Intrusive Forms
- The lava that is discharged during volcanic eruptions on cooling develops into igneous rocks.
- The cooling may take place either on arriving at the surface or also while the lava is still in the crustal portion.
- According to the location of the cooling of the lava, igneous rocks are categorised as plutonic rocks and volcanic rocks.
- The lava that cools inside the crustal portions takes diverse forms.
- These forms are called intrusive forms.
- Batholiths
- It is a large body of magmatic material that cools in the deeper depth of the crust moulds, in the form of large domes.
- They appear on the surface only after the denudation processes eliminate the overlying materials.
- These are granitic bodies
- Laccoliths
- These are large dome-shaped intrusive bodies with a level base and linked by a pipe-like channel from below.
- It bears a similarity to the surface volcanic domes of the composite volcano, only these are located at deeper depths.

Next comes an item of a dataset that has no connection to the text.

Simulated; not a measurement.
{"material": "P6₃/mmc Dy(10-11) on Fdd2 PdF₄(110)", "family": "metals on semiconductors and insulators", "design": {"substrate": "PdF4", "film": "Dy", "fit": 1}, "method": "Our DFT code. r²SCAN+rVV10 with PAW at 480 eV and a dipole correction, on two stoichiometric slabs that meet at one interface, in vacuum. A metal's slab is about 12 Å thick, and another's about 18 to 22 Å, or less in the densest crystals. The learned potential PET-MAD, with D3, thins the strained film, relaxes each slab's far face, and searches the placings of a few stored endings. It moves a magnetic metal, and some other magnets, only as a whole, and those thin as a usual metal does. For up to three pairs of endings, DFT then relaxes up to 6 Å on each side of the interface, with the rest of the film rigid, and the same atoms of each slab alone. The values are those of the pair with the highest work of separation less the cost of its two cuts, which is the potential's less what the bare slabs gain in DFT. Band edges are the unstrained bulk crystals' in HSE06, plus spin–orbit shifts from r²SCAN in VASP where an element is as heavy as Cu (in a magnet, only with Se, Br, Te or I). They are lined up by the atoms' potentials in each slab's middle, and followed to the interface along any field there. Where a metal's carriers enter r²SCAN's own bands, they are read just behind the relaxed atoms. The crystals were relaxed once beforehand in VASP's r²SCAN+rVV10, and PET-MAD ranked their faces.", "check_against_measurements": {"summary": "The barriers were compared with published measurements on 249 pairs, whatever face was measured and with a pair's two barriers related by its measured gap, and were 0.45 eV off for electrons and 0.53 for holes (root mean square), with the largest misses on wide gaps. Their differences between two substrates under one metal beat predicting none, though for electrons only narrowly without the gaps of over 5 eV, but those between two metals on one substrate didn't: they were 0.44 eV off against 0.38, though 70% of those measured at 0.2 eV or more had the right sign. The works were compared with those of 62 pairs, mostly from liquid drops on ceramics or glass and then raised by 28% (the median by which the solid metals' calculated surface energies exceed their liquids' measured surface tensions), and were 0.76 J/m² too high on average, most of all on nitrides, SiC and diamond, and their differences were worse than predicting none (1.04 against 0.54 J/m²). The dipole is unchecked. Where two metals' barriers were calculated to differ by 0.65 eV or more, the measured difference was typically a third of that, so a ranking of metals is the calculation's, and may not hold in real contacts. The 25 electron barriers that were calculated at 0.6 eV or less, with 1.5 eV or more for holes, were 0.5 eV too low on average. About a fifth of the library was added after this comparison: most of its magnets, ordered alloys and semimetals, every crystal of over 24 atoms, and those with Pr, Nd or a noble gas. Eleven electron barriers with those metals, seven of them Cr's, were then 0.77 eV off, or 0.43 without Cr on BN, which was 2.2 eV too low. Three more were stopped unfinished.", "properties": {"electron barrier": {"bar": "missed, with an error in a change of substrate of 0.63 eV, against a bar of 0.40 and 1.31 for predicting no change", "least_change_taken_as_resolved": "0.65 eV"}, "hole barrier": {"bar": "missed, with an error in a change of substrate of 0.80 eV, against a bar of 0.40 and 1.71 for predicting no change", "least_change_taken_as_resolved": "0.8 eV"}}, "failed": {"a barrier's change between two metals on one substrate": "an error of 0.44 eV, against a bar of 0.40 and 0.38 for predicting no change", "work of separation": "an error in a change of 1.04 J/m², against a bar of 0.45 and 0.54 for predicting no change"}}, "known_limit": "Against measurements of liquid metals on crystals with a gap, this method's works of separation did worse than predicting no change. They are those of ideal, clean faces, and can be many times the measured ones, above all on diamond, SiC and nitrides. Where our DFT code holds a lanthanide's 4f shell in the core, it uses pslibrary's PAW files with an added f projector. That projector was set by agreement with VASP, so a repeat in VASP isn't wholly independent.", "no_result": "In the learned potential PET-MAD the two crystals' atoms mix at once, so the search found no abrupt interface.", "run_times": ["r²SCAN+rVV10 potentials and edges of a bulk crystal in our DFT code (10 atoms): 9 s on 16 vCPUs (AMD EPYC).", "HSE06 band edges of a bulk crystal in our DFT code (10 atoms): 19 s on 16 vCPUs (Intel Xeon)."]}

- It can be considered as the localised source of lava.
- Lopolith
- A lopolith is a large igneous intrusion which is lenticular in shape with a depressed central region.
- Lopoliths are generally concordant with the intruded strata with dike or funnel-shaped feeder bodies below the body.
- Phacolith
- It is a wavy mass of intrusive rocks found at the base of synclines.
- Sills
- The near horizontal bodies of the intrusive igneous rocks are called sill.
- Dykes
- Dykes are the most commonly found intrusive forms in the western Maharashtra area.
- When the lava makes its channel through cracks and the fissures, it solidifies almost perpendicular to the ground.
- This gets cooled in the same position to grow a wall-like structure. Such structures are known as dykes.